The reviewer further associated Albert Baker’s name with those of Governor Isaac Hill and Hon. Henry Hibbard, as one of a “glorious triumvirate” including “experience of age, ripened manhood, and the fervor, ingeniousness, and active intellect of youth.” It seems that Albert Baker had agreed he would run for Congress in 1843, but no conclusive evidence remains to substantiate this plan. Representative Edmund Burke wrote George S. Baker from Washington after the passing of Albert, “Your brother was a young man of high promise.’ His clear and powerful intellect, united with stern integrity of purpose, and his fearless untiring perseverance, had made him a favorite of the Democracy of New Hampshire, and if he had lived, would have secured ultimately the highest honors which their gratitude could bestow.” A number of letters to him on the question of abolition from John C. Calhoun and a letter of introduction to President Van Buren leave no doubt of his promise for a national political career.

Albert Baker’s impassioned recognition of America’s place in world history may well bring inspiration to many of the twentieth century. He did not concern himself with the wealth of America, her power, or even her standard of living except as it affected the progress of man. His concern was the resurrection of men, and the realization of their full capacities under a government of free men under God. This is still the potent goal of today.
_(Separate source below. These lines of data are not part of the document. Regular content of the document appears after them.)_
According to RS-DDH, a magnesium dopant on an aluminum site (site 1 of 3) in Al7NAs6 [R3] (on 1 of 21 sublattice sites) (remark: doubtful) has a total magnetization of the cell of 1 Bohr magnetons.

At the MS0 level, a tellurium dopant on an iodine site in NaH4O2I [P-1] (on 1 of 6 sublattice sites) shows a total magnetization of the cell of 1 Bohr magnetons and a largest atomic spin magnetic moment of 0.432 Bohr magnetons.

According to GAM, a nickel dopant on a tin site in ordered chalcopyrite zinc tin phosphide (on 1 of 10 sublattice sites) has a total magnetization of the cell of 2 Bohr magnetons and a largest atomic spin magnetic moment of 0.859 Bohr magnetons.

At the DFT (r2SCAN) level, a neutral fluorine vacancy defect (site 3 of 6) in V2NiF12 [P-1] (periodic cell with 45 atoms) shows a total magnetization of the cell of 7 Bohr magnetons and a largest atomic spin magnetic moment of 1.747 Bohr magnetons.

At the LDA+U level, a gold dopant on a manganese site in tetragonal potassium manganese fluoride [I4/mcm] (on 1 of 8 sublattice sites) shows a total magnetization of the cell of 4 Bohr magnetons and a largest atomic spin magnetic moment of 4.177 Bohr magnetons.

According to PBEsol+SOC, a neutral actinium vacancy defect in Ac2MgO4 [I4/mmm] (periodic cell with 35 atoms) (remark: doubtful: the moment doesn't fit the electron count, so bands are partly filled on this k-mesh) has a total magnetization of the cell of 1.939 Bohr magnetons, a largest atomic spin magnetic moment of 0.191 Bohr magnetons and a maximum absolute site-resolved orbital moment m_orb of 0.010 Bohr magnetons.

According to DFT-PBEsol, a phosphorus dopant on a sulfur site (site 1 of 8) in Zn2CdBeS4 [Cm] (on 1 of 16 sublattice sites) (remark: doubtful) has a total magnetization of the cell of 0.109 Bohr magnetons and a largest atomic spin magnetic moment of 0.032 Bohr magnetons.

At the r2SCAN+rVV10 level, a neutral manganese self-interstitial in MnLiCsTe2 [I-4m2] (periodic cell with 45 atoms) (remark: not the ground state) shows a total magnetization of the cell of 48 Bohr magnetons and a largest atomic spin magnetic moment of 4.545 Bohr magnetons.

“By making the errors of the past our beacons for the future, by a full development of the democratic principle, and by unceasing vigilance in guarding our rights, the superstructure of our political edifice will equal the base in beauty and solidity.”

Albert Baker

Surely here in her beloved brother Albert can be found one of the strong influences in the liberation and awakening of Mary Baker Eddy who has given the world the true way to liberty for all mankind.